[MLton-user] minor 32bit vs. 64bit differences in floating-point
calculations with large numbers
David Hansel
hansel at reactive-systems.com
Fri Oct 15 06:12:47 PDT 2010
Hi Wesley,
Thanks for that information. Just one more question
(more out of curiosity than anything else): is there
a technical reason that 64-bit MLton does NOT use the
FPU? Or is this just a case of "nobody has implemented
that yet"? If it is the latter, do you have any (rough)

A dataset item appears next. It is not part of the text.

DFT results

According to r²SCAN, Y2Ni5Zn12 (R-3m, no. 166) has an electronic DOS at the Fermi energy of 0.51 per eV per atom. According to r²SCAN, Yb4Ge3Si (Pmm2) has an electronic DOS at the Fermi energy of 0.93 per eV per atom. At the r²SCAN level, Ti2NiIr2AgAl2 (P-4m2, no. 115) shows an electronic DOS at the Fermi energy of 0.52 per eV per atom. At the r²SCAN level, ordered Hf0.75Zr0.25Pd3 (P4/mmm, no. 123) shows an electronic DOS at the Fermi energy of 0.18 per eV per atom. At the r²SCAN level, Y4NiPd (C2/c, no. 15) shows an electronic DOS at the Fermi energy of 1.05 per eV per atom. According to r²SCAN, Mg2Ag6Al (P42/mnm) has an electronic DOS at the Fermi energy of 0.22 per eV per atom. According to r²SCAN, Mg4InGa (C2/m) has an electronic DOS at the Fermi energy of 0.30 per eV per atom. According to r²SCAN, Y5Ag2Sb (I4/mcm) has an electronic DOS at the Fermi energy of 0.85 per eV per atom. According to r²SCAN, La2Ni3RhGa4 (P-4m2, no. 115) has an electronic DOS at the Fermi energy of 0.62 per eV per atom. At the r²SCAN level, Y3PdAg (P-1, no. 2) shows an electronic DOS at the Fermi energy of 0.86 per eV per atom. According to r²SCAN, HfAuZn3 (Pnma, no. 62) has an electronic DOS at the Fermi energy of 0.38 per eV per atom. According to r²SCAN, BaAgGe (Imm2, no. 44) has an electronic DOS at the Fermi energy of 0.17 per eV per atom. According to r²SCAN, La5Pb4 (Pnma) has an electronic DOS at the Fermi energy of 0.37 per eV per atom. According to r²SCAN, antiperovskite Lu3InN (Pm-3m) has an electronic DOS at the Fermi energy of 0.37 per eV per atom. According to r²SCAN, ZrCo3P2 (C2/m, no. 12) has an electronic DOS at the Fermi energy of 0.37 per eV per atom. At the r²SCAN level, Hf6AuIn (Pm-3) shows an electronic DOS at the Fermi energy of 0.90 per eV per atom. At the r²SCAN level, La3NiGa10 (Pmmm, no. 47) shows an electronic DOS at the Fermi energy of 0.30 per eV per atom. According to r²SCAN, LiNi3Ge (Cmcm) has an electronic DOS at the Fermi energy of 0.45 per eV per atom. According to r²SCAN, CeNiBiH2 (P63/mmc, no. 194) has an electronic DOS at the Fermi energy of 0.17 per eV per atom. According to r2SCAN+U, YbU(BO3)2 (R-3, no. 148) has an electronic DOS at the Fermi energy of 0.92 per eV per atom. According to r²SCAN, YHfNi2As2 (P63/mmc, no. 194) has an electronic DOS at the Fermi energy of 0.39 per eV per atom. At the r²SCAN level, La4RhGa3 (Pmm2, no. 25) shows an electronic DOS at the Fermi energy of 0.84 per eV per atom. At the r²SCAN level, Ba2AgAu (Amm2, no. 38) shows an electronic DOS at the Fermi energy of 0.73 per eV per atom. According to r²SCAN, CaAgGe (Pnma, no. 62) has an electronic DOS at the Fermi energy of 0.29 per eV per atom.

estimate on how much effort it would take to implement?
Thanks,
David
On 10/15/2010 6:50 AM, Wesley W. Terpstra wrote:
> On Thu, Oct 14, 2010 at 4:18 PM, David Hansel <hansel at reactive-systems.com <mailto:hansel at reactive-systems.com>> wrote:
>
> For example:
>
> (1E308 * 10.0) / 10.0 = 1E308 when compiled as 32-bit
> (1E308 * 10.0) / 10.0 = inf when compiled as 64-bit
>
>
> This is documented in the man page. 32-bit MLton uses (by default) the FPU and 64-bit uses SSE registers. This means that 32-bit MLton has slightly higher intermediate precision than a "normal" IEEE 754 point registers, but performs nicely. You can override this behaviour with "-ieee-fp true" which will force MLton to lose this precision for intermediate calculations.
>
> Note: on i386, the results can also differ depending on when the compiler can no longer fit the intermediate floating point values in the FPU registers. YMMV.
>
> If you care to know the precision MLton is using for a given platform, check regression/real-basic.sml You'll see that MLton behaves the same on every supported architecture except i386. (but don't depend on this!)